By Birch K
When asked about the obstacles they face in being happy, teens will give you a big list. We are too tired, we are stressed, we are sad. If you even scratch the surface you’ll find the mind can be a jumble of insecurity and unhappiness. During sophomore year, I found the concept of self-care. But what was it? Could I simply change a couple habits and I’d be happy all the time? On Wednesday we at MAP explored and practiced a few concepts of self-care.
Shevy started this conversation up basically by asking us what we thought self-care is. It essentially is when you set good habits so you don't lose control of yourself. They used the metaphor of a child with a balloon. You are the child, and the balloon is your inner state. The child gets the balloon and walks down the street but it sees a distraction! And suddenly it loosens control over the balloon. When we aren't making sure to make sure our inner state is secure, it makes us feel like our lives are out of control. But what tools are there to maintain control. Well, with what they call “The Wheel of Self Care”, Shevy introduced some tools. There was a picture of a wheel with 5 sections labelled: physical, emotional, spiritual, personal, and professional. Together, we brainstormed what taking care of ourselves looks like. Overall we saw that the goal was to intentionally do things to make ourselves feel good. Sometimes we have low self-esteem because we self-sabotage, and find that we believe what we’re saying. But to take care of of ourselves we need to change our inner narrative.
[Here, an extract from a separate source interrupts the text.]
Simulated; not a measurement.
{"material": "MgAu on Si(111)", "family": "metallic compounds on silicon and germanium", "design": {"semiconductor": "Si", "face": "(111)", "contact": "MgAu"}, "name": "MgAu on Si(111)", "semiconductor": "Si", "semiconductor_face": "(111)", "contact": "MgAu", "contact_structure": "relaxed from COD 1510230", "contact_space_group": "Pm-3m", "spin": "none, so any magnetic order is left out", "terminating_element": null, "segregated_element": null, "method": "Periodic cells of alternating semiconductor and contact, each with two interfaces and its own orientation of the contact, which takes the strain. The learned potential PET-MAD chose each cell's endings and arrangement. Our DFT code then relaxed all but the semiconductor's middle in r²SCAN (PAW, 480 eV). A barrier joins r²SCAN's Fermi level to the bulk's HSE06 band edges through the electrostatic potential in that middle, with spin–orbit coupling in the valence edge. It and the interface energy are means of the cell's two interfaces. The interface energy is against the bulk semiconductor and the strained contact, whose strain energy is the learned potential's, at the chemical potentials given, which are in the middle of any range that is left free, and against the pure element for any added atoms. That with no reservoir has each cell at the potentials that favour it least, of those that the two crystals allow. A relaxation has settled once its forces are under 0.12 eV/Å and the next step promises under 0.03 eV, or once they are under 0.35 eV/Å and two steps have gained under 0.03 eV.", "check_against_measurements": {"summary": "This method failed its comparison with measurements on such contacts. Against published barriers of 12 compound contacts on Si and Ge, half of them sputtered nitrides and most with one reading, it was 0.30 eV off (root mean square). The difference between two contacts was 0.36 eV off, which is worse than the 0.26 eV of predicting none, and had the right sign in only 7 of 18 pairs that differ by 0.2 eV or more. Three of the nitrides, including the worst miss, had an amorphous layer at the interface, which the calculation lacks, but it fails without them too. SiGe and interface energies are unchecked. So these values are this method's, and aren't known to be a real contact's.", "properties": {}}, "notes": ["every interface is clean and at 0 K; the search lets the outer 3 to 4 Å of each crystal mix, which for a reactive metal can take up most or all of the contact, as that may be only 11 Å thick", "the search is short and can miss the lowest arrangement, and the barriers have no image lowering or band bending", "the k-mesh is shifted to leave out the zone's centre, so states at a band's very edge aren't sampled; a negative barrier means that the Fermi level lies in the band, and its size is rough", "VASP supplied the band edges' small steps from the k-mesh to the true extrema, and the spin–orbit shift"], "electron_barrier_eV": 0.66, "hole_barrier_eV": 0.46, "hse06_band_gap_eV": 1.12, "interface_energy_J_per_m2": 0.7, "interface_energy_with_no_reservoir_J_per_m2": 0.86, "values_are": "means over the cells", "cells_without_a_result": 0, "barrier_standard_error_eV": 0.07, "barrier_standard_error_is": "from the 0.14 eV by which such a contact's cells usually scatter", "chemical_potentials_against_the_elements_eV": {"Si": 0.0, "Mg": -0.61, "Au": -0.61}, "cells": [{"contact_face": "(110)", "contact_strains_percent": [1.8, -3.0], "area_angstrom2": 89.7, "formula": "Au36Mg36Si112", "electron_barrier_eV": 0.63, "hole_barrier_eV": 0.48, "interface_energy_J_per_m2": 0.57, "k_mesh": [4, 2, 1], "largest_force_eV_per_angstrom": 0.038, "relaxation_settled": true, "thickest_mixed_layer_angstrom": 0.0, "contact_atoms": 72, "contact_atoms_over_3.6_angstrom_from_the_semiconductors": 48, "structure_from_the_learned_potential": {"lattice_angstrom": [[0.0, 6.662, 0.0], [-13.463, -3.331, 0.0], [-2.297, -0.967, 39.086]], "species": ["Mg", "Mg", "Mg", "Mg", "Mg", "Mg", "Au", "Au", "Au", "Au", "Au", "Au", "Au", "Au", "Au", "Au", "Au", "Au", "Mg", "Mg", "Mg", "Mg", "Mg", "Mg", "Si", "Si", "Si", "Si", "Si", "Si", "Si", "Si", "Si", "Si", "Si", "Si", "Si", "Si", "Si", "Si", "Si", "Si", "Si", "Si", "Si", "Si", "Si", "Si", "Si", "Si", "Si", "Si", "Si", "Si", "Si", "Si", "Si", "Si", "Si", "Si", "Si", "Si", "Si", "Si", "Si", "Si", "Si", "Si", "Si", "Si", "Si", "Si", "Si", "Si", "Si", "Si", "Si", "Si", "Si", "Si", "Si", "Si", "Si", "Si", "Si", "Si", "Si", "Si", "Si", "Si", "Si", "Si", "Si", "Si", "Si", "Si", "Si", "Si", "Si", "Si", "Si", "Si", "Si", "Si", "Si", "Si", "Si", "Si", "Si", "Si", "Si", "Si", "Si", "Si", "Si", "Si", "Si", "Si", "Si", "Si", "Si", "Si", "Si", "Si", "Si", "Si", "Si", "Si", "Si", "Si", "Si", "Si", "Si", "Si", "Si", "Si", "Mg", "Mg", "Mg", "Mg", "Mg", "Mg", "Au", "Au", "Au", "Au", "Au", "Au", "Au", "Au", "Au", "Au", "Au", "Au", "Mg", "Mg", "Mg", "Mg", "Mg", "Mg", "Au", "Au", "Au", "Au", "Au", "Au", "Mg", "Mg", "Mg", "Mg", "Mg", "Mg", "Au", "Au", "Au", "Au", "Au", "Au", "Mg", "Mg", "Mg", "Mg", "Mg", "Mg"], "cartesian_positions_angstrom": [[-10.565, 3.814, -16.145], [-10.565, 0.475, -16.145], [-1.591, 3.751, -16.118], [-6.07, 3.75, -16.089], [-6.075, 0.538, -16.089], [-1.586, 0.535, -16.118], [-3.832, 5.486, -15.996], [-8.224, -1.184, -15.996], [-12.894, 2.148, -16.02], [-12.718, -1.19, -15.998], [-8.416, 2.143, -15.993], [-3.829, 2.127, -15.869], [-1.622, 5.473, -13.908], [-6.039, -1.187, -13.892], [-10.64, 2.141, -13.902], [-10.49, -1.189, -13.898], [-1.495, 2.131, -13.79], [-6.169, 2.132, -13.76], [-8.34, 3.808, -13.697], [-12.79, 0.478, -13.709], [-12.796, -2.858, -13.686], [-8.332, 0.475, -13.676], [-3.828, 3.802, -13.66], [-3.828, 0.479, -13.606], [-11.457, 2.19, -11.511], [-9.673, -1.142, -11.506], [-1.897, 5.518, -11.47], [-5.771, -1.144, -11.457], [-0.099, 2.195, -11.469], [-7.571, 2.195, -11.459], [-3.838, 2.209, -11.391], [-11.583, -0.028, -10.649], [-9.55, 3.303, -10.646], [-13.425, 3.298, -10.642], [-7.707, -0.033, -10.635], [-3.833, -0.03, -10.606], [-1.944, 3.327, -10.555], [-5.726, 3.328, -10.546], [-11.55, 0.004, -8.27], [-9.596, 3.332, -8.269], [-13.437, 3.333, -8.266], [-7.704, 0.0, -8.262], [-3.84, 0.004, -8.242], [-5.762, 3.341, -8.208], [-1.918, 3.339, -8.213], [-11.522, -2.215, -7.475], [-9.621, 1.113, -7.475], [-5.773, 1.11, -7.466], [-1.907, 1.108, -7.468], [-13.455, 1.118, -7.459], [-7.692, 4.447, -7.457], [-3.839, 4.449, -7.445], [-7.693, 4.442, -5.104], [-3.846, 4.442, -5.104], [-5.77, 1.11, -5.104], [0.0, 4.442, -5.104], [-1.923, 1.11, -5.104], [-9.616, 1.11, -5.104], [-11.539, -2.221, -5.104], [-5.77, -1.11, -4.318], [-1.923, 5.552, -4.318], [-3.846, 2.221, -4.318], [-11.539, 2.221, -4.318], [0.0, 2.221, -4.318], [-7.693, 2.221, -4.318], [-9.616, -1.11, -4.318], [-5.77, -1.11, -1.963], [-1.923, 5.552, -1.963], [-3.846, 2.221, -1.963], [-11.539, 2.221, -1.963], [0.0, 2.221, -1.963], [-7.693, 2.221, -1.963], [-9.616, -1.11, -1.963], [-3.846, 0.0, -1.178], [0.0, 6.662, -1.178], [-1.923, 3.331, -1.178], [-9.616, 3.331, -1.178], [-11.539, 0.0, -1.178], [-5.77, 3.331, -1.178], [-7.693, 0.0, -1.178], [-3.846, 0.0, 1.178], [0.0, 6.662, 1.178], [-1.923, 3.331, 1.178], [-9.616, 3.331, 1.178], [-11.539, 0.0, 1.178], [-5.77, 3.331, 1.178], [-7.693, 0.0, 1.178], [-1.923, 1.11, 1.963], [-11.539, -2.221, 1.963], [0.0, 4.442, 1.963], [-7.693, 4.442, 1.963], [-9.616, 1.11, 1.963], [-3.846, 4.442, 1.963], [-5.77, 1.11, 1.963], [-1.923, 1.11, 4.318], [-11.539, -2.221, 4.318], [0.0, 4.442, 4.318], [-7.693, 4.442, 4.318], [-9.616, 1.11, 4.318], [-3.846, 4.442, 4.318], [-5.77, 1.11, 4.318], [0.0, 2.221, 5.104], [-9.616, -1.11, 5.104], [-11.539, 2.221, 5.104], [-5.77, -1.11, 5.104], [-7.693, 2.221, 5.104], [-1.923, 5.552, 5.104], [-3.846, 2.221, 5.104], [-3.855, 2.214, 7.446], [-13.463, -1.118, 7.456], [-7.702, 2.212, 7.461], [-1.922, 5.553, 7.468], [-5.787, -1.11, 7.47], [-9.636, -1.115, 7.476], [-11.534, 2.218, 7.476], [-1.93, 3.321, 8.206], [-5.775, 3.322, 8.219], [-3.855, -0.003, 8.246], [-13.452, 3.33, 8.265], [-7.719, -0.003, 8.27], [-11.562, -0.0, 8.271], [-9.606, 3.329, 8.275], [-1.965, 3.331, 10.543], [-5.747, 3.333, 10.564], [-3.863, 0.028, 10.61], [-13.452, -3.298, 10.638], [-7.733, 0.031, 10.647], [-11.609, 0.026, 10.648], [-9.572, 3.358, 10.654], [-3.847, 4.45, 11.392], [-0.126, 4.464, 11.458], [-1.926, 1.142, 11.461], [-7.594, 4.465, 11.478], [-5.801, 1.14, 11.476], [-9.706, 1.139, 11.514], [-11.485, -2.193, 11.511], [-3.896, -0.488, 13.608], [-3.908, 2.849, 13.656], [-12.865, 2.849, 13.674], [-8.405, -0.482, 13.691], [-8.395, 2.841, 13.707], [-12.848, -0.486, 13.698], [-1.566, 4.514, 13.752], [-6.242, 4.531, 13.808], [-10.553, 1.189, 13.899], [-1.689, 1.184, 13.894], [-10.702, -2.159, 13.905], [-6.104, 1.174, 13.911], [-3.906, 4.524, 15.865], [-12.775, 1.18, 15.987], [-8.476, 4.509, 15.999], [-8.293, 1.172, 16.02], [-3.888, 1.166, 15.999], [-12.965, -2.158, 15.998], [-1.653, 6.112, 16.087], [-1.657, 2.906, 16.09], [-6.136, 2.897, 16.122], [-6.14, -0.542, 16.128], [-10.625, -0.489, 16.144], [-10.624, 2.843, 16.15], [-1.668, 1.178, 18.353], [-6.125, 1.181, 18.392], [-10.614, 1.176, 18.444], [-1.632, 4.508, 18.459], [-6.144, 4.504, 18.519], [-10.63, -2.152, 18.45], [-3.892, 2.878, 18.313], [-8.375, 2.857, 18.364], [-12.871, 2.845, 18.34], [-3.894, -0.522, 18.321], [-8.373, -0.502, 18.367], [-12.871, -0.49, 18.336], [-3.881, 1.18, 20.571], [-8.394, 1.179, 20.629], [-12.872, 1.176, 20.646], [-3.899, 4.505, 20.701], [-8.355, 4.506, 20.732], [-12.859, -2.154, 20.633], [-6.131, 2.808, 20.776], [-10.616, 2.847, 20.748], [-1.651, 6.188, 20.72], [-6.13, -0.454, 20.767], [-10.615, -0.492, 20.746], [-1.65, 2.829, 20.723]]}, "structure_relaxed_in_r2scan": {"lattice_angstrom": [[0.0, 6.662, 0.0], [-13.463, -3.331, 0.0], [-2.219, -0.964, 39.011]], "species": ["Mg", "Mg", "Mg", "Mg", "Mg", "Mg", "Au", "Au", "Au", "Au", "Au", "Au", "Au", "Au", "Au", "Au", "Au", "Au", "Mg", "Mg", "Mg", "Mg", "Mg", "Mg", "Si", "Si", "Si", "Si", "Si", "Si", "Si", "Si", "Si", "Si", "Si", "Si", "Si", "Si", "Si", "Si", "Si", "Si", "Si", "Si", "Si", "Si", "Si", "Si", "Si", "Si", "Si", "Si", "Si", "Si", "Si", "Si", "Si", "Si", "Si", "Si", "Si", "Si", "Si", "Si", "Si", "Si", "Si", "Si", "Si", "Si", "Si", "Si", "Si", "Si", "Si", "Si", "Si", "Si", "Si", "Si", "Si", "Si", "Si", "Si", "Si", "Si", "Si", "Si", "Si", "Si", "Si", "Si", "Si", "Si", "Si", "Si", "Si", "Si", "Si", "Si", "Si", "Si", "Si", "Si", "Si", "Si", "Si", "Si", "Si", "Si", "Si", "Si", "Si", "Si", "Si", "Si", "Si", "Si", "Si", "Si", "Si", "Si", "Si", "Si", "Si", "Si", "Si", "Si", "Si", "Si", "Si", "Si", "Si", "Si", "Si", "Si", "Mg", "Mg", "Mg", "Mg", "Mg", "Mg", "Au", "Au", "Au", "Au", "Au", "Au", "Au", "Au", "Au", "Au", "Au", "Au", "Mg", "Mg", "Mg", "Mg", "Mg", "Mg", "Au", "Au", "Au", "Au", "Au", "Au", "Mg", "Mg", "Mg", "Mg", "Mg", "Mg", "Au", "Au", "Au", "Au", "Au", "Au", "Mg", "Mg", "Mg", "Mg", "Mg", "Mg"], "cartesian_positions_angstrom": [[-10.59, 3.818, -16.12], [-10.587, 0.471, -16.122], [-1.614, 3.732, -16.088], [-6.099, 3.735, -16.063], [-6.099, 0.552, -16.069], [-1.605, 0.557, -16.089], [-3.842, 5.483, -15.99], [-8.227, -1.18, -15.98], [-12.929, 2.134, -16.011], [-12.731, -1.179, -15.969], [-8.45, 2.131, -15.983], [-3.856, 2.13, -15.884], [-1.651, 5.478, -13.894], [-6.027, -1.186, -13.881], [-10.666, 2.151, -13.885], [-10.472, -1.192, -13.871], [-1.485, 2.14, -13.736], [-6.188, 2.138, -13.727], [-8.346, 3.803, -13.695], [-12.795, 0.485, -13.695], [-12.802, -2.86, -13.682], [-8.343, 0.477, -13.67], [-3.838, 3.784, -13.657], [-3.837, 0.504, -13.608], [-11.453, 2.191, -11.496], [-9.675, -1.138, -11.486], [-1.892, 5.513, -11.458], [-5.77, -1.145, -11.449], [-0.1, 2.193, -11.455], [-7.569, 2.194, -11.453], [-3.834, 2.206, -11.376], [-11.587, -0.029, -10.648], [-9.545, 3.303, -10.648], [-13.418, 3.293, -10.646], [-7.71, -0.037, -10.638], [-3.83, -0.038, -10.606], [-1.941, 3.32, -10.548], [-5.727, 3.322, -10.547], [-11.552, 0.006, -8.272], [-9.588, 3.335, -8.273], [-13.434, 3.338, -8.27], [-7.701, 0.006, -8.266], [-3.836, 0.007, -8.246], [-5.758, 3.346, -8.208], [-1.917, 3.344, -8.209], [-11.517, -2.216, -7.477], [-9.622, 1.113, -7.476], [-5.77, 1.111, -7.467], [-1.904,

With that introduced we moved to the classroom to talk about our inner dialogue and self-image essentially. Our inner dialogue is what we say to ourselves. On a board, we talked about the negative things we say to ourselves and what we should do about it. Essentially we should try to modify the negative statements to make them less harmful and even positive. So one statement was “my friends don’t genuinely like me” and a phrase to combat it was “my friends spend time with me and appreciate me”. We also discussed body positivity. We talked about where body shaming comes from, and ways to be better to our bodies, and how to have a better relationship with eating and not bullying ourselves over our size.
The highlight of the day for me, though, was when we practiced mindfulness and yoga. The idea of mindfulness was that the only way we can take care of ourselves is if we know how we feel. And when you spend some time with your brain and yourself you can go into the world more informed about how situations affect you. Then Laura led us through about an hour of yoga. We were deep breathing all the way through. We ended with a small chat about how possible it was to practice self-care. There were misconceptions about self-care. Like the accessibility of it. Because not everybody can get the nutritious foods they need, and not everybody can be happy all the time. But Shevy reminded us that self-care is only what's in our power, which was a lot.
At the end of the Wednesday, you could feel that the air was a bit more peaceful. And for me, I felt really happy because it takes strength and maturity to have all the conversations we did about insecurity and wellness but we all did it. And I think MAP is a safer and more productive space for that.